China is a key market for Allianz’s Asia-Pacific investment strategy, but Rushabh Desai tells PERE it will try to avoid speculating on infrastructure growth in the country.

China has been a key investment market for Allianz in the past 12 months, even as many other institutional investors have been cautious about increasing their exposure in the country due to negative headlines and asset price inflation.

Rushabh Desai, head of Asia Pacific at Allianz Real Estate says the German insurer will avoid speculating on non-real estate matters in China, such as the country’s infrastructure growth. Instead, the firm is banking on the structural drivers in China, such as demographics and urbanization, that together form five mega trends in the country.


 

TRANSCRIPT

“Asia is seeing four to five mega trends, especially China. The first is demographics. China is seeing an ageing population, and so demographics is a mega trend we are keeping an eye out on in terms of what it means for the residential market and office market. We are also seeing the rise of the middle class; more and more consumption is increasing in China. We did an investment in an outlet mall in China that made sense, given this mega trend. Urbanization is another one. People are still moving to Shanghai and Beijing, instead of living in smaller cities. That helps create demand on the office side, with the increase in working population. Then, shopping is today is a very different world that it used to be. E-commerce is playing such a large role that logistics is going to be very important for China in the next five to ten years, so we want to be able to take advantage of that. And lastly, the rise of data has become very important. Data centers have come up in China that are serving the local business, and data centers do have some regulatory requirements so it is important to keep it locally. We are starting to keep an eye out on that as well.”

“What we try avoiding is speculating on regulations – something that we will never do.

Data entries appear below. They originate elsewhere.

DFT results

When Hf2AlC MAX phase is calculated with r²SCAN, the V/N is 16.5 Å^3/atom.

When a WSi(001) slab (P4/nmm) is calculated with the study of adsorption in HSE06+D4 (starting from r²SCAN's structures), the oxygen adsorption energy E_ads at the HSE06-D4 level is -0.44 eV.

We ran r²SCANh on CaHg8Zn7O16 (C2/m) and found that its magnetic moment is 0.00 Bohr magnetons per atom.

When Hf4PdAu (P4/mmm) is calculated with r²SCAN, the calculated electronic band gap is 0.00 eV.

We ran r²SCAN on an Y7IrV8O32(100) slab (I-4) (remark: perhaps lowered by a distortion) and found that its surface energy per unit area is 1.36 J m⁻².

When neutral V(N) in Ti5N4 (I4/m) (N-rich conditions) is calculated with r²SCAN, the E_form is 3.67 eV.

When Ba7SrSn8O16 (P1) is calculated with r²SCANh, the calculated electronic band gap is 2.32 eV.

We ran the study of a defect in DD-RSH-CAM (with r²SCAN+rVV10's lattice and size correction) on Sn(i) in ordered Sn0.125Ge0.875Te (R3m) and found that its donor level below the CBM (DD-RSH-CAM) is 0.39 eV, its defect acceptor ionization energy EA − EV from DD-RSH-CAM is 0.18 eV and its deepest defect level from the nearest band edge (DD-RSH-CAM) is 0.18 eV.

We ran PBEsol on Zr3Ti2Si3 (P63/mcm) and found that its mean formation energy of a set of vacancies is 3.06 eV.

We ran r²SCAN0 on Sc8Si7O24(AsO4) (Cm) and found that its formation energy is -3.36 eV atom⁻¹.

When Ti4MoC4 (I4/m) is calculated with PBEsol, the V/N is 10.9 Å^3/atom.

When a TbDy(0001) slab (P-6m2) is calculated with r²SCAN (remark: on the Dy side of (0001), next to Dy), the DFT-r2SCAN reaction barrier for NH3 dissociation from the adsorbed molecular precursor is 0.61 eV, the ETS for NH3 dissociation in r2SCAN is -0.247 eV and the final-state energy for NH3 dissociation onto adjacent sites (r2SCAN) is -2.56 eV.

Computed values

r2SCAN predicts that Ti3Mo2Si3C (space group P63/mcm) has a density of 5.88 g/cm³, a signed distance to the hull of all other phases (positive above) of -30 meV atom⁻¹, an energy of cohesion of 5.98 eV per atom and a DOS at EF of 0.50 per eV per atom.
r2SCAN predicts that Ti2Cr2AlC3 (space group P63/mmc) has a density of 4.96 g/cm³, a signed distance to the hull of all other phases (positive above) of -2 meV atom⁻¹ and a DOS at EF of 0.20 per eV per atom.
r²SCAN+rVV10 predicts that Ca2ScSbN4 (space group No. 13) has a density of 4.93 g/cm³, a signed distance to the hull of all other phases (positive above) of 31 meV atom⁻¹ and an energy of cohesion of 4.93 eV per atom.
r2SCAN predicts that CoNbO4 (space group No. 12) has a density of 5.10 g/cm³, a signed distance to the hull of all other phases (positive above) of 38 meV atom⁻¹ and an energy of cohesion of 5.95 eV per atom.
r2SCAN predicts that CaAu5Al (space group No. 119) has a density of 13.21 g/cm³, a signed distance to the hull of all other phases (positive above) of 13 meV atom⁻¹, an energy of cohesion of 3.77 eV per atom and a DOS at EF of 0.33 per eV per atom.
r²SCAN+rVV10 gives CsSc6Mg6B18 (space group No. 189) a density of 2.71 g/cm³, a signed distance to the hull of all other phases (positive above) of 48 meV atom⁻¹, an energy of cohesion of 5.39 eV per atom and a DOS at EF of 0.28 per eV per atom.
r2SCAN predicts that MoFe6Sb4 (space group No. 107) has a density of 7.58 g/cm³, a signed distance to the hull of all other phases (positive above) of 221 meV atom⁻¹, an energy of cohesion of 3.76 eV per atom and a DOS at EF of 0.49 per eV per atom.
Experimentally, CaMn2O4 (marokite, Pbcm) has a density of 4.64 g/cm³ (measured specific gravity). r²SCAN+U gives CaMn2O4 (space group No. 174) a density of 4.57 g/cm³ and a signed distance to the hull of all other phases (positive above) of 98 meV atom⁻¹.
r²SCAN+rVV10 predicts that CsHf12B16Sb8 (space group P-3m1) has a density of 8.81 g/cm³, a signed distance to the hull of all other phases (positive above) of 86 meV atom⁻¹, an energy of cohesion of 6.33 eV per atom and a DOS at EF of 0.22 per eV per atom.
PBEsol gives Ti12Ga5C6Te (space group No. 187) a density of 5.72 g/cm³, a signed distance to the hull of all other phases (positive above) of 35 meV atom⁻¹ and a DOS at EF of 0.32 per eV per atom.
r²SCAN+rVV10 predicts that RbK2Sc9Te12 (space group No. 162) has a density of 4.99 g/cm³, a signed distance to the hull of all other phases (positive above) of 5 meV atom⁻¹, an energy of cohesion of 4.36 eV per atom and a DOS at EF of 0.39 per eV per atom.
r2SCAN gives CrFe2Pt4 (space group No. 12) a density of 15.66 g/cm³, a signed distance to the hull of all other phases (positive above) of 15 meV atom⁻¹, an energy of cohesion of 5.43 eV per atom and a DOS at EF of 0.60 per eV per atom.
Task: estimate the r2SCAN meta-GGA result for Sn at the Sb position in LiMnSb in P4/nmm (substitution level 1/8).
Answer: substitution energy 1.49 eV

Q: What does GGA-PBEsol give for the (101) surface plane of Sc4HfPd5 in P4/mmm (12.8 Å thick layer)?
A: The density of states within about 0.2 eV of the Fermi level is 0.781 states/eV per atom.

Formula, Symmetry, Case, Method, Remark, Highest Γ-point phonon frequency [cm^-1]
BeCd4Se5, R3m, -, r²SCAN, without LO-TO splitting, 528
hexagonal SrZnOTe, P6_3mc, -1.5% biaxial strain in the (10-10) plane, PBEsol, without LO-TO splitting, 578
trigonal VInSbF6, P3, +2% biaxial strain in the (0001) plane, r²SCAN+rVV10, without LO-TO splitting, 456
Cs2KAt3, P-3m1, -, LDA, without LO-TO splitting, 115
HgZn4S5, I-4, +1.6% biaxial strain in the (001) plane, PBEsol, without LO-TO splitting, 320
In2Ga3N4Sb, R3m, -, PBEsol, without LO-TO splitting, 678
KCaYF6, P-6, -, PET-MAD-S 1.6 (machine-learned potential), without LO-TO splitting, 426
rhombohedral In2Al5As5P2, R3m, -, r²SCAN, without LO-TO splitting, 403
TiPd2Sn, I4/mmm, -, PET-MAD-S 1.6 (machine-learned potential), without LO-TO splitting, 202
GaAlP2, P-4m2, +1% biaxial strain in the (001) plane, PBEsol, without LO-TO splitting, 430
trigonal InBNP, P3m1, at 7.5 GPa, r²SCAN, without LO-TO splitting, 958
Li4BaSb2, R-3m, -, SevenNet-0+D3(BJ) (machine-learned potential), without LO-TO splitting, 346
tetragonal ordered K2Te0.5Se0.5, P4/mmm, -, PBEsol, without LO-TO splitting, 145
tetragonal ZnSnBi2, I-42d, -, HSE06, without LO-TO splitting, 169
CdAl2O4, P-42m, -, r²SCAN, doubtful: two programs disagree under PBEsol; without LO-TO splitting, 734
Sr6Ca2N4Se, R3m, -, r²SCAN, without LO-TO splitting, 443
Calculated properties

USi2 (I4_1/amd, #141) | LDA | spin moment of U 1.15 μB
Bi2O2Se (I4/mmm, #139) | BLYP (remark: of the electrons alone, at long wavelengths) | refractive index 3.56 | birefringence 0.502
HfAu3 (Pmmn, #59) | PBE0 | formation energy -0.49 eV/atom
KEuPSe4 (P21/m) | rVV10 | formation energy -0.96 eV/atom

Computed values

## wolframite-type nickel tungsten oxide, ferromagnetic (100) planes stacked antiferromagnetically
SCAN results
remark: doubtful: it includes the strain energy of another functional's geometry
energy with respect to the ferromagnetically initialized state: -17.32 meV per Ni atom

## hexagonal dimanganese phosphide (Mn2P) (P-62m), spin-unpolarized
PBEsol results
E − EFM (FM-initialized reference): 80.28 meV per Mn atom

DFT results

(0001)-oriented Ca₅LaGe₃ surface (P3m1), alt. termination
functional: PBEsol
surface energy σ: 0.56 J/m^2

KPb3SnV3O12 (P-3), (0001) surface
functional: r2SCAN
surface energy σ: 0.24 J/m^2

(21̄1̄6)-oriented LiBaLaMoO₆ surface (R3)
functional: r2SCAN
surface energy σ: 0.79 J/m^2

(1 1 0)-oriented AgAl₂ surface (Fm3̄m)
functional: r2SCAN
surface energy σ: 1.13 J/m^2

(1 1 0)-oriented Zn₂SnSiN₄ surface (Pc)
functional: r2SCAN+rVV10
remark: may be polar
surface energy σ: 2.00 J/m^2

(1 1 0)-oriented TaNiRh surface (I4mm), treated as non-magnetic
functional: r2SCAN
surface energy σ: 2.24 J/m^2

(1 1 0)-oriented chalcopyrite ZnSnN₂ surface
functional: r2SCAN
surface energy σ: 1.69 J/m^2

(1 1 1)-oriented Hg₅Cd₁₂GeSe₆S₁₂ surface (Cm)
functional: r2SCAN+rVV10
surface energy σ: 0.40 J/m^2

(1 0 1)-oriented Mg₂₉Ga₂Te₃₂ surface (P4̄2m)
functional: r2SCAN+rVV10
remark: may be polar
surface energy σ: 0.48 J/m^2

(1 2 3)-oriented NdAgCl₄ surface (I4₁/a)
functional: r2SCAN+rVV10
surface energy σ: 0.38 J/m^2

(1 0 1)-oriented NaCrF₆ surface (Pnma)
functional: r2SCAN+U+rVV10
surface energy σ: 0.25 J/m^2

(1 5 0)-oriented V₂WC₃ surface (Immm)
functional: r2SCAN
surface energy σ: 1.53 J/m^2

TASK gives C4H5BrN2O [P-1] a calculated E$_{gap}$ of 4.7 eV.

HSE06 predicts that AgPd7Al8 [Cm] has a calculated E$_{gap}$ of 0.0 eV.

optB88-vdW predicts that tetragonal GaIr$_4$Sc$_5$ [No. 123] has a calculated E$_{gap}$ of 0.0 eV.

DD-r2SCANH predicts that BeHgZn3Te5 [Imm2] has a calculated E$_{gap}$ of 1.9 eV.

HISS gives CoAg [P4/nmm] (on the lattice of CoPt) a calculated E$_{gap}$ of 0.0 eV.

HSE06+D3 gives trigonal Al$_2$Ga$_6$Se$_5$S$_3$ [No. 156] a calculated E$_{gap}$ of 1.9 eV.

LDA predicts that monoclinic ScSb$_3$Se$_4$Te$_2$ [No. 8] (-3% uniaxial strain along [010]) has a calculated E$_{gap}$ of 0.4 eV.

HSE06 predicts that orthorhombic thallium lead trichloride [No. 62] (on the lattice of TlPbBr3) (remark: doubtful: a control may not isolate what it is meant to, or may not be quite as described) has a calculated E$_{gap}$ of 4.1 eV.

rMS-RPBEl gives Fe2Pt4SeS3 [Cm] a calculated E$_{gap}$ of 0.0 eV.

HSE06 predicts that ZrPtSi [Pnma] has a calculated E$_{gap}$ of 0.0 eV.

DD-r2SCANH predicts that tetragonal beryllium sulfide [No. 136] has a calculated E$_{gap}$ of 4.9 eV. As measured, BeS (F-43m) has a band gap of 5.5 eV.

DD-PBE0 predicts that monoclinic HgZnMg$_2$Se$_4$ [No. 8] (+2% uniaxial strain along [100], other dimensions held) has a calculated E$_{gap}$ of 1.8 eV.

DFT results

Task: estimate the HSEsol result for Ga15Al16Si2As31 [R3m, No. 160].
Answer: computed electronic band gap 0.41 eV

Q: What does r²SCAN give for Ca2Al2O5 [Pbam]?
A: The computed electronic band gap is 3.64 eV.

Task: estimate the HSE result for Hg4BeSe5 [I-4, No. 82].
Answer: computed electronic band gap 0.61 eV

Q: What does HSE give for GdZr6TaO16 [P1, No. 1]?
A: The computed electronic band gap is 5.00 eV.

Task: estimate the r²SCAN result for TiTe4 [P4/mcc, No. 124].
Answer: computed electronic band gap 0.00 eV

Q: What does HSE give for Y4MnS7 [Cm, No. 8]?
A: The computed electronic band gap is 1.82 eV.

Task: estimate the r2SCAN+rVV10 result for Al2(TeO3)3 [P63/m, No. 176].
Answer: computed electronic band gap 3.92 eV

Task: estimate the r2SCAN+rVV10 result for MgGa2SiAs4 [I-42m, No. 121].
Answer: computed electronic band gap 1.22 eV

Q: What does G0W0 with spin-orbit coupling give for Mg15Ti16RuO48 [R3, No. 146]?
A: The computed electronic band gap is 2.56 eV.

Task: estimate the r²SCAN result for KSc12Hf6C8N7Cl6 [P31m, No. 157].
Answer: computed electronic band gap 0.00 eV

Q: What does HSE give for Sr3TaF11 [Fmmm, No. 69]?
A: The computed electronic band gap is 6.93 eV.

Q: What does HSE give for BaHgTe2 [I4/mcm, No. 140]?
A: The computed electronic band gap is 1.74 eV.

Q: What does r2SCAN+rVV10 give for NdRhO3 [P21/m, No. 11] (remark: 4f levels left out)?
A: The computed electronic band gap is 0.95 eV.

Task: estimate the GGA-PBEsol result for Hf4TaGe3 [I4/mcm, No. 140].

We will also try to not speculate on infrastructure growth because typically in large countries like China and India, infrastructure growth is slower than anticipated. So, it is important for us not to speculate on non-real estate related fundamentals. Even if we do speculate, we will speculate on the real estate, the expansion of the central business districts, the growth in the working population and not on some of the non-real estate things.”